By Rob Smith October 24, 2024
Been to Starbucks lately? For a company that helped put Seattle on the global map, the coffee giant sure receives a lot of criticism, whether it’s about product quality, wait times, or founder Howard Schultz’s bungling when he owned the Sonics.
Now comes a brutal report that indicates just how far the one-time darling of Seattle has fallen and what it needs to do to regain customer trust.
In the U.S. alone, transactions at stores open at least a year plunged 10% in the last quarter, while sales fell 6%. In China (where Starbucks has an outsized presence), sales plummeted 14%. Company executives cited a “pronounced traffic decline” and admitted that investments in new products and in-app promotions did not work.
New Starbucks CEO Brian Niccol — who has been at the company for less than two months — has already outlined plans to put the company on track to regain its swagger, including returning to its roots as a community coffee house and gathering place, reducing wait times and improving customer service. If his tenures leading Taco Bell and Chipotle are any indication (profits rose nearly seven-fold during his six years at the latter), he’s definitely the right person for the job. He’s clearly got his work cut out for him.
I know several fanatically loyal Sonics fans who’ve refused to set foot inside a Starbucks ever since the team decamped to Oklahoma City shortly after Schultz’s controversial five-year stint as owner. I’m not in that camp, and I’m not a coffee connoisseur to begin with, but some of the enmity toward the company over the years — for whatever reason — always struck me as odd, and perhaps misplaced.
Is the coffee overpriced?

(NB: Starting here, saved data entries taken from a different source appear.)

Simulation summary

Within DFT-PBEsol, LaPtAs (P63/mmc) is found to have a lowest Γ-point phonon frequency excluding acoustic modes (imaginary reported as negative) of -38.44 cm⁻¹.

Zn$_{2}$LaP$_{2}$ (I4/mmm) was studied in PET-OMat-S (machine-learned potential) (remark: without LO-TO splitting), where its maximum zone-center phonon frequency (no LO-TO splitting) equals 259 cm⁻¹.

ordered In$_{0.25}$Ga$_{0.5}$Al$_{0.25}$Sb (P$\bar{4}$2m) (-1% (001) biaxial strain) was studied in optB88-vdW, where its lowest Γ-point phonon frequency excluding acoustic modes (imaginary reported as negative) equals 36.04 cm⁻¹.

In2Ga4PAs5 (Pmm2) (-1.2% uniaxial strain along [001]) was studied in DFT-HSE06, where its volume equals 24 A^3/atom.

Calculated properties

An O_i center in alpha-Al2O3 (charge +1, spin 1/2, about C1 symmetry, nucleus: O with 4 Al at 1.88 to 1.94 Å, 2.3 Å from the atom with the most spin) was studied in HSE, where its net p spin on the atom (in its PAW sphere) equals 0.030 electrons.
Within HSE, F on O's site next to a vacancy of Si in alpha-quartz SiO2 in P3221 (charge -2, spin 1/2, about C1 symmetry, nucleus: O with 1 Si at 1.58 Å, 2.29 Å from the atom with the most spin) (remark: HSE06, which gave the structure, may spread the hole too far) is found to have a net p spin on the atom (in its PAW sphere) of 0.265 electrons.
Mo on Hf's site in monoclinic HfO2 in P21/c (charge 0, spin 1, about C1 symmetry, nucleus: O with 3 Hf at 2.16 to 2.24 Å and 1 Mo at 2.19 Å, 2.19 Å from the atom with the most spin) was studied in HSE, where its net p spin on the atom (in its PAW sphere) equals -0.002 electrons.
Within HSE, a H_i-C_O pair in monoclinic ZrO2 (charge 0, spin 1/2, on the O site with 3 Zr at a mean 2.09 Å, about C1 symmetry, nucleus: O with 4 Zr at 2.16 to 2.27 Å, 2.88 Å from the atom with the most spin) (remark: this charge is never the stable one) is found to have a net p spin on the atom (in its PAW sphere) of 0.019 electrons.
Within HSE, a V_Ge-F_O pair in argutite (GeO2) (charge -2, spin 1/2, about Cs symmetry, nucleus: O with 2 Ge at 1.91 Å, with the most spin) is found to have a net p spin on the atom (in its PAW sphere) of 0.715 electrons.
Fe on Ti's site in anatase TiO2 in I41/amd (charge +2, spin 2, about Cs symmetry, nucleus: O with 1 Fe at 1.86 Å and 2 Ti at 1.99 to 2.01 Å, 1.86 Å from the atom with the most spin) was studied in HSE (remark: a lower, rearranged state exists), where its net p spin on the atom (in its PAW sphere) equals 0.023 electrons.
A H_i-V_O pair in Si2N2O in Cmc21 (charge -2, spin 1/2, about C1 symmetry, nucleus: O with 2 Si at 1.62 to 1.64 Å, 3.73 Å from the atom with the most spin) was studied in HSE, where its net p spin on the atom (in its PAW sphere) equals 0.009 electrons.
Within HSE, a V_Ga-Si_Ga pair in β-Ga2O3 in C2/m (charge -1, spin 1/2, on the Ga site with 4 O at a mean 1.84 Å and the Ga site with 4 O at a mean 1.84 Å, about Cs symmetry, nucleus: O with 3 Ga at 2.01 to 2.07 Å, with the most spin) (remark: this charge is never the stable one) is found to have a net p spin on the atom (in its PAW sphere) of 0.693 electrons.
An O_N-Mg_Si pair in beta-Si3N4 (charge 0, spin 1/2, on the N site with 3 Si at a mean 1.74 Å, about C1 symmetry, nucleus: N with 3 Si at 1.74 to 1.77 Å, 2.85 Å from the atom with the most spin) was studied in HSE, where its net p spin on the atom (in its PAW sphere) equals 0.067 electrons.
A Cu_Ga center in alpha-GaN (charge -1, spin 1/2, about Cs symmetry, nucleus: N with 3 Ga at 1.90 to 1.91 Å and 1 Cu at 2.05 Å, 2.05 Å from the atom with the most spin) was studied in HSE, where its net p spin on the atom (in its PAW sphere) equals 0.018 electrons.
Within HSE, an O_i-O_i pair in ordered Hf0.5Zr0.5O2 in Pc (polar orthorhombic phase, Hf and Zr in alternate (001) planes, charge +1, spin 1/2, about C1 symmetry, nucleus: O with 1 O at 1.32 Å, 2 Hf at 2.15 to 2.20 Å and 1 Zr at 2.82 Å, part of the defect, 1.32 Å from the atom with the most spin) (remark: this charge is never the stable one) is found to have a net p spin on the atom (in its PAW sphere) of 0.272 electrons.
A Si_N center in wurtzite AlN (charge +2, spin 3/2, about C3v symmetry, nucleus: N with 4 Al at 1.86 to 1.91 Å, 2.94 Å from the atom with the most spin, mean of 3 alike) was studied in HSE, where its net p spin on the atom (in its PAW sphere) equals 0.070 electrons.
When a bilayer of MoSSe (Se-Mo-S from the bottom) on MoSSe (S-Mo-Se from the bottom) midway between AbA BcB and AbA CaC stacking (sites lettered from the bottom, anions in capitals, doped by two symmetric gates, carriers at 300 K, atoms held fixed) is calculated with rev-vdW-DF2 (remark: not checked against measurements), the F_el − F_el(AbA BcB) at 3×10¹³ holes per cm² is 15.66 meV per unit cell, the F_el − F_el(AbA BcB) at 1×10¹³ holes per cm² is 15.39 meV per unit cell, the F_el − F_el(AbA BcB) at 0.3×10¹³ holes per cm² is 15.23 meV per unit cell, the electronic free energy relative to AbA BcB stacking with no carriers is 15.16 meV per unit cell, the electronic free energy with respect to AbA BcB stacking under electron doping of 0.3×10¹³ cm⁻² is 15.16 meV per unit cell and the electronic free energy with respect to AbA BcB stacking under electron doping of 1×10¹³ cm⁻² is 15.15 meV per unit cell.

Maybe. Are there neighborhood-focused coffee shops that do it better? Probably. I have noticed significant differences in the quality of Starbucks coffee over the years depending on the location of the store. As a global chain, that’s clearly a problem.
Intense scrutiny will always come when you’re the world’s largest coffee chain. I wonder what the conversation will be, say, two years from now. The company is in for a rocket ride.